*Quoted passage*:

Changes in the Social Security disability process may have an impact on how insurers conduct their group long-term disability business. The reason is that most group LTD policies have an offset for Social Security Disability Insurance Benefits (DIB). So, a change in the DIB process may directly affect LTD.
The most interesting change under way with DIB, and the one with the most far-reaching potential, is the Social Security Administrations (SSA) conversion from paper to electronic files. Though thinking is only beginning concerning the many ways this can impact the LTD process, at first blush, it would seem that the claims process could benefit greatly from the development.
A difficult problem in the LTD claims process is determining the status of a DIB claim. While the SSA has made attempts at providing online files in the past, the results have been difficult to work with, and generally unsatisfactory. If the electronic file process is successful, it should provide remote access to claim files for parties with the proper authorization and access codes.

*Exercise description*:
Answer these questions from the passage on Social Security disability changes.
(a) What do most group LTD policies have an offset for?
(b) What conversion is the SSA making with its files?
(c) How does the passage describe the results of the SSA's past attempts at providing online files?

*Dataset content*:

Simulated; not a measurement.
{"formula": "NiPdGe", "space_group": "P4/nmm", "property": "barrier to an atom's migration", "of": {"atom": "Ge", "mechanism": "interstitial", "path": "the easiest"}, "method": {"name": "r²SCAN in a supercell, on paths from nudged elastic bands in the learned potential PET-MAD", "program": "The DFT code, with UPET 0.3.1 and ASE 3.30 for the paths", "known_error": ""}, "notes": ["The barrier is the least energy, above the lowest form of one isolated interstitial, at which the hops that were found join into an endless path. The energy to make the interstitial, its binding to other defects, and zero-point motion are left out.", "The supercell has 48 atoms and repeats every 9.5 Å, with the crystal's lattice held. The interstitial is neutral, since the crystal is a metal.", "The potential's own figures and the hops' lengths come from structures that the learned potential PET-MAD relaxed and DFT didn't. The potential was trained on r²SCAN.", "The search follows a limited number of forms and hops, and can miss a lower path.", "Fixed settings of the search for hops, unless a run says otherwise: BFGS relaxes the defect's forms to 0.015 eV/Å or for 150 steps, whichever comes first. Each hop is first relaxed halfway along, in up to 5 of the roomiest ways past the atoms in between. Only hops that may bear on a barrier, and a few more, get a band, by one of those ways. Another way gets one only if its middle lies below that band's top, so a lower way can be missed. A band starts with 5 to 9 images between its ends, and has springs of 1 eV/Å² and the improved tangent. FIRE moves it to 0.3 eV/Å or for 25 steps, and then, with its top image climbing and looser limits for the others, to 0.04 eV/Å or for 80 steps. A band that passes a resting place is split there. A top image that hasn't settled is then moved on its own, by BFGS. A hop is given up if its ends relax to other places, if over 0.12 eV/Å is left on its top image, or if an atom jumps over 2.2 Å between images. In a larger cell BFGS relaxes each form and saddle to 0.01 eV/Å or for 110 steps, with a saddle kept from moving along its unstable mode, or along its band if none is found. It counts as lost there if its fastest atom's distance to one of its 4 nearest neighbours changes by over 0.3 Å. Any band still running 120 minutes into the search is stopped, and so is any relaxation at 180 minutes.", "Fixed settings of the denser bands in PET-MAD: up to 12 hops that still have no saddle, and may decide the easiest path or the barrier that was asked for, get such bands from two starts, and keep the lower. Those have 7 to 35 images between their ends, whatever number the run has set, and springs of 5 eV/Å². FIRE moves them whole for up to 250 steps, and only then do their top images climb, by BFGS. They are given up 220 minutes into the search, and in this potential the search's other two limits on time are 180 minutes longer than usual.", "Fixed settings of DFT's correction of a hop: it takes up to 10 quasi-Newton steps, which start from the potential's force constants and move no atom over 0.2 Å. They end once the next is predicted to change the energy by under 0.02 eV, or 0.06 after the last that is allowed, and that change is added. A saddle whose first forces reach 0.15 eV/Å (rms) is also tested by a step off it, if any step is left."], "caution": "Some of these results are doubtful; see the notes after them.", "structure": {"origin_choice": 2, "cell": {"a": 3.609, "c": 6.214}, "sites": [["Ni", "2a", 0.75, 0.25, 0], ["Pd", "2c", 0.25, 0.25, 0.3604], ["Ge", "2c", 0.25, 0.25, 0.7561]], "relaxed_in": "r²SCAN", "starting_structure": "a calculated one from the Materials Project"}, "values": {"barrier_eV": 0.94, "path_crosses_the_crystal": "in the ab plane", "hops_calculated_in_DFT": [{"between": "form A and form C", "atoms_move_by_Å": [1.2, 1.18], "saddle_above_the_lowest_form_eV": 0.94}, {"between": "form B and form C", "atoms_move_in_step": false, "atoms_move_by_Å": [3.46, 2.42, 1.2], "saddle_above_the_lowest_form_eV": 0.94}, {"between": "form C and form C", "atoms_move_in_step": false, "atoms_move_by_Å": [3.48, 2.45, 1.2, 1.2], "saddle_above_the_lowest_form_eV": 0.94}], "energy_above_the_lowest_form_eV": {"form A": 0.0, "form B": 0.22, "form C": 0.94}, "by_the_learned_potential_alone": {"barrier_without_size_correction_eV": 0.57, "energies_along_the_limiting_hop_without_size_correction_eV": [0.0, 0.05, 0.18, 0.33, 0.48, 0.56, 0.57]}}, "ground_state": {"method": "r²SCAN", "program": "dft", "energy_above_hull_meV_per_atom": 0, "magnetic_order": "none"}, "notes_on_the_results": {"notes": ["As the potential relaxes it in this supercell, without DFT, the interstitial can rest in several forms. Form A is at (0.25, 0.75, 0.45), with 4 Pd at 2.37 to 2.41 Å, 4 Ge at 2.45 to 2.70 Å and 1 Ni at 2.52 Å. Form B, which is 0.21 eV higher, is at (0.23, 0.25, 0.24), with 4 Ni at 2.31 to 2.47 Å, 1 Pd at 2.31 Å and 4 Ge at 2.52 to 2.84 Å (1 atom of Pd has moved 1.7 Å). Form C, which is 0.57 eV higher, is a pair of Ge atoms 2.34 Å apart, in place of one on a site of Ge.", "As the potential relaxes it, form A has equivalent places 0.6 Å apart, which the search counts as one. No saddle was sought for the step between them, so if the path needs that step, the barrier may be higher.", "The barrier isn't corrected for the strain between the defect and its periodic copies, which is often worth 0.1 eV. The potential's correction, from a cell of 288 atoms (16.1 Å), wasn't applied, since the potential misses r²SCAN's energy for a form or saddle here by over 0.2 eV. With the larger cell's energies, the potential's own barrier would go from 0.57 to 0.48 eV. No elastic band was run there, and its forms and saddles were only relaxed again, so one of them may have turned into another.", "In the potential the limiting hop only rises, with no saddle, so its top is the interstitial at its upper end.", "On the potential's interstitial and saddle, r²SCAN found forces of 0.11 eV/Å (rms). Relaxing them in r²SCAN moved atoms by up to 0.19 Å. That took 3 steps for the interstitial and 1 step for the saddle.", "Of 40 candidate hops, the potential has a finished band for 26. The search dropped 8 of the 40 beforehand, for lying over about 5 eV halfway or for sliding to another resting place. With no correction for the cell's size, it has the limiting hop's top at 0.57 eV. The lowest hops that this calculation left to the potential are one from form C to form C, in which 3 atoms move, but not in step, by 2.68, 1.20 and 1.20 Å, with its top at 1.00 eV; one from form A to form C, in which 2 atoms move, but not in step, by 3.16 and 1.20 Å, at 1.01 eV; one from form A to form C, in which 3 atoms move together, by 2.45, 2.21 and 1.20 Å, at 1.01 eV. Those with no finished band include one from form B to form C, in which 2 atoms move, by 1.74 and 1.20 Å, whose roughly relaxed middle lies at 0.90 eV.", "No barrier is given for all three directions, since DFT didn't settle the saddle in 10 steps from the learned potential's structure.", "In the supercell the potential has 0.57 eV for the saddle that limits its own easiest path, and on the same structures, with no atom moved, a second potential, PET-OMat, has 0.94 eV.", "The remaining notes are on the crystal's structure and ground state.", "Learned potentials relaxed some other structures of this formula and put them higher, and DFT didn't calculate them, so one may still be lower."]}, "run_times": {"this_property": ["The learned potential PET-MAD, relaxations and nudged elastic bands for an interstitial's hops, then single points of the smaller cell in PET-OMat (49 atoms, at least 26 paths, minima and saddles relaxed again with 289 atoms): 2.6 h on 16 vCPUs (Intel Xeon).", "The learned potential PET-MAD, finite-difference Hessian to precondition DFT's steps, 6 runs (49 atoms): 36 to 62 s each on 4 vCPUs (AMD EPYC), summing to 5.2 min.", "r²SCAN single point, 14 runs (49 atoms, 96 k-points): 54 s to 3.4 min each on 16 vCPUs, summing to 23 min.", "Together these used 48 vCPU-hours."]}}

*Response area*:
(a) Social Security Disability Insurance Benefits (DIB).
(b) From paper to electronic files.
(c) Difficult to work with and generally unsatisfactory.